If you count in the financial constrait that service is working under, sure. But meassuring the speed/position of a rail vehicle on a piece of track reliably is not an unsolvable feat of hardware engineering. It is done elsewhere and it is done elsewhere where similar constraints for uptime exist.

Theoretically by that logic we could argue that trains are hard because making the motors for them is non-trivial. It is non-trivial, and depending on your standards it might be even hard. But it is essentially a solved problem. You want a motor? You get one from the big companies, let them design one or use one from an existing similar train. Same thing goes for measuring speed. You want it? Create a team researching which ones to get.

Like in many places NY infrastructure has it's best days long behind itself and it is a wonder it still works. That infrastructure is in dire need of modernization and it has been for a while. The reason this is not done is not because it is hard or impossible to do. It is just expensive.

You’re correct, it’s not unsolvable, which is why it is being solved.
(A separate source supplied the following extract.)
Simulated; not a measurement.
{"formula": "SiC", "space_group": "F-43m", "property": "point defect", "of": {"defect": "Mg on Si's site"}, "method": {"name": "r²SCAN supercell at one k-point, searched from several starting structures in PBEsol, corrected for its size, and set against HSE06's band edges, with the energies of the states that are stable or nearly so from a larger supercell of 144 atoms", "program": "VASP 6.6.1, with our DFT code for the band edges and the permittivity, and pydefect 0.10.1 for the correction", "known_error": "This sort of defect wasn't checked systematically, but donors' levels deeper than 0.1 eV were 0.4 eV from measured ones on average, and anion vacancies' 0.6 eV, and localised holes were up to 0.8 eV too deep; formation energies were 0.5 eV off for Schottky and Frenkel pairs, nearly all in halides, and a like calculation of neutral oxygen vacancies was 0.8 eV off; those tests had no larger supercell."}, "notes": ["The remaining notes are on the crystal's structure and ground state.", "The gap in r²SCAN is typically 20 to 30% too narrow, by our tests."], "caution": "Some of these results are doubtful; see the notes after them.", "structure": {"cell": {"a": 4.356}, "sites": [["Si", "4a", 0, 0, 0], ["C", "4c", 0.25, 0.25, 0.25]], "relaxed_in": "r²SCAN", "starting_structure": "a measured one from the Crystallography Open Database"}, "values": {"host_band_gap_eV": 2.23, "stable_charges": [0, -1, -2], "further_charges_may_be_stable": true, "transition_levels": [{"charges": "0/-1", "above_valence_band_eV": null, "below_conduction_band_eV": null}, {"charges": "-1/-2", "above_valence_band_eV": 1.39, "below_conduction_band_eV": 0.84, "kind": "hole localised at the defect"}], "formation_energy_with_fermi_level_at_valence_band_top_eV": {"0": null, "-1": 5.12, "-2": 6.51}, "formation_energy_with_fermi_level_in_mid_gap_eV": 4.01, "growth_for_these_energies": {"favours_the_defect": "most", "chemical_potentials_from_elements_at_0_K_eV": {"Mg": -0.01, "Si": -0.6}, "in_equilibrium_with": ["elemental C", "solid Mg₂Si from the Materials Project"]}, "unpaired_electrons": {"-1": 1, "-2": 0}}, "ground_state": {"method": "r²SCAN", "program": "our DFT code", "energy_above_hull_meV_per_atom": 0, "magnetic_order": "none"}, "notes_on_the_results": {"notes": ["Charges from +2 to −2 were calculated, in a supercell of 72 atoms whose images lie 9.7 Å apart. There, at one mean-value k-point, away from Γ, VASP relaxed 16 defect structures with PBEsol, and then, with r²SCAN, the best at each charge that the defect held. A relaxation stops, often at its first step in the second functional, once it is predicted to gain under 4 meV more in the first or 8 meV in the second, and that gain is counted. One that runs out of steps may have up to 50 meV left. The size correction (after Kumagai and Oba) uses a static permittivity of 9.8.", "Aligned by the mean electrostatic potential, HSE06's valence-band top lies 0.50 eV below r²SCAN's, and its conduction-band bottom 0.01 eV above r²SCAN's, whose gap is 1.72 eV with the supercell's settings. Unless it is said below, a deep level stays put while those edges move, so its depth changes by that edge's shift.", "With r²SCAN, VASP also relaxed the states that are stable or nearly so in a larger supercell, of 144 atoms whose images lie 12.7 Å apart, and corrected them likewise. That changed their energies by +0.03 eV at −1 with the hole trapped and −0.06 eV at −2. The results include those changes, while the structures, the relaxation that follows a capture and any other state's energy are the first cell's. Counting from the valence-band top, the first cell alone gave (0/−1) not settled; (−1/−2) at 1.47 eV.", "The level (0/−1) isn't given: a further hole may well be held like the one before it, but this method can't show how deeply. At the level (−1/−2) the hole is localised on a single C (one with 1 Mg and 3 Si neighbours). Its energy is taken from the orbital that it empties, in the distorted cell with that orbital filled, since r²SCAN would spread it out, and moves with the valence-band top from r²SCAN to HSE06. It isn't known whether the defect can turn positive.", "At a charge of −2, it has 4 C at 2.08 Å, where Si had 4 C at 1.89 Å. At a charge of −1 the defect has the localised hole. 43% of its orbital is on one C. The C's 3 bonds to Si, of 1.82 Å, lengthen by 0.03 Å, and its bond to Mg, of 2.08 Å, lengthens by 0.08 Å.", "The following capture's numbers are only for information, and aren't settled, since the carrier is loosely trapped, and in GaN such a one's emission came out 0.8 eV too low. At a charge of −1 the defect can capture an electron from the conduction-band bottom, which frees 0.84 eV. The atoms then move, by 0.6 amu^½ Å in mass-weighted distance, and give 0.30 eV to phonons, so the emission peaks at 0.54 eV. Of that relaxation, 0.09 eV is the correction for the cell's size, mostly for the ions' polarisation beyond it. The motion and its forces are only those within the cell. By the forces that set off that motion, the phonons' mean energy is 81 meV, and so the Huang–Rhys factor is 3.7. That makes the band 0.37 eV wide at half its height in the cold, and 0.38 eV at 300 K. The two states' parabolas cross 0.25 eV up, which is the classical barrier to capture without light. Any error in HSE06's gap passes into these energies.", "These further numbers aren't settled. A state at a charge of 0 isn't counted, since this method can't put a further, loosely held hole on the same footing as the trapped first one. If it is counted, then by r²SCAN's own states, at +2, +1, 0, −1 and −2, without the trapped one, (0/−2) lies 1.02 eV above the valence-band top, and the metastable (0/−1) lies 1.07 eV above the valence-band top. A carrier in a wide orbital is counted from its band edge there, and moves with it from r²SCAN to HSE06. The energy of so spread a hole depends on the cell. At its one k-point, the perfect crystal's highest filled level lies 0.10 eV below the valence-band top.", "These numbers aren't settled, and are only for information. With the Fermi level at the valence-band top, the formation energy came out at 4.94 eV or less at a charge of 0. A bound isn't a run's energy, but that of the next charge with a weakly bound carrier added.", "In GaN, two holes that spread as far over their neighbours as this one still came out about 0.2 eV too deep in the larger supercell. Only the nearest neighbours are listed, so longer bonds may be left out.", "The functionals r²SCAN, HSE06 and DD-RSH-CAM agree that this defect can turn negative (an acceptor level), but not on whether it can also turn positive (a donor level): in r²SCAN it is stable at a charge of 0, −1 and −2; in HSE06 and DD-RSH-CAM at +1, 0, −1 and −2. A level counts here however deep it is, and needn't dope the crystal. Further charges may be stable in r²SCAN and DD-RSH-CAM. Of the levels that can be compared, (+1/0) differs most: HSE06 and DD-RSH-CAM put it 20% and 26% of the way up their gaps, and differ by 6% of the gap. Levels that aren't settled in r²SCAN are left out of this comparison, and the functionals may differ more on those. These results aren't independent: each hybrid starts from r²SCAN's structures and spins and tries no other charge, and r²SCAN takes HSE06's band edges.", "Across a series of dopants on Si's site in this crystal, r²SCAN, HSE06 and DD-RSH-CAM mostly agree on the trend of the levels that all three give as values. Among 16 dopants, 63 pairs of those levels have the same charges and lie at least 5% of the gap apart in some functional, and all three put 58 of these pairs in the same order. That leaves out any level that one of them doesn't settle, on which they may agree less. On whether a dopant can turn positive, negative, both or neither anywhere in the gap, they agree for 14 of the 20 whose stable charges all three give."]}, "run_times": {"this_property": ["Our DFT code, r²SCAN single point (2 atoms, 432 k-points): 3 s on 4 vCPUs (AMD EPYC).", "Our DFT code, HSE06 single point with band energies (2 atoms, 432 k-points, bands at 1 k-point): 4 s on 16 vCPUs (AMD EPYC).", "Our DFT code, r²SCAN single point with band energies (2 atoms, 10×10×10 k-mesh, bands at 4 k-points): 3 s on 4 vCPUs (AMD EPYC).", "Our DFT code, r²SCAN DFPT Γ-point phonons, permittivity and Born charges with their ground state (2 atoms, 432 k-points, further k-points of its own for the field's response): 5 s on 4 vCPUs (AMD EPYC).", "pydefect, finite-size charge corrections, 21 runs: 2 to 3 s each on 4 vCPUs, summing to 47 s.", "Its runs, timed or not, include those on the perfect crystal, and any on an element, but not those behind its hull of competing phases."]}}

It’s just a slow process, for the reasons mentioned.
Don't forget WET environment. Due to the closeness to the surface and the era most of the tunneling was done, there's not just high humidity but actual water in the tunnels and stations quite often.
Is there a term for using multiple redundancy and statistics to solve issues, for example using 5x 99% reliable sensors rather than a single 99.99% sensor that costs 100x more?
"redundant systems"
engineering
> I assume it's a budget limitation driving slow progress.

The budget is enormous, it's just being embezzled from top to bottom.

So.. what tech do normal, above ground trains use?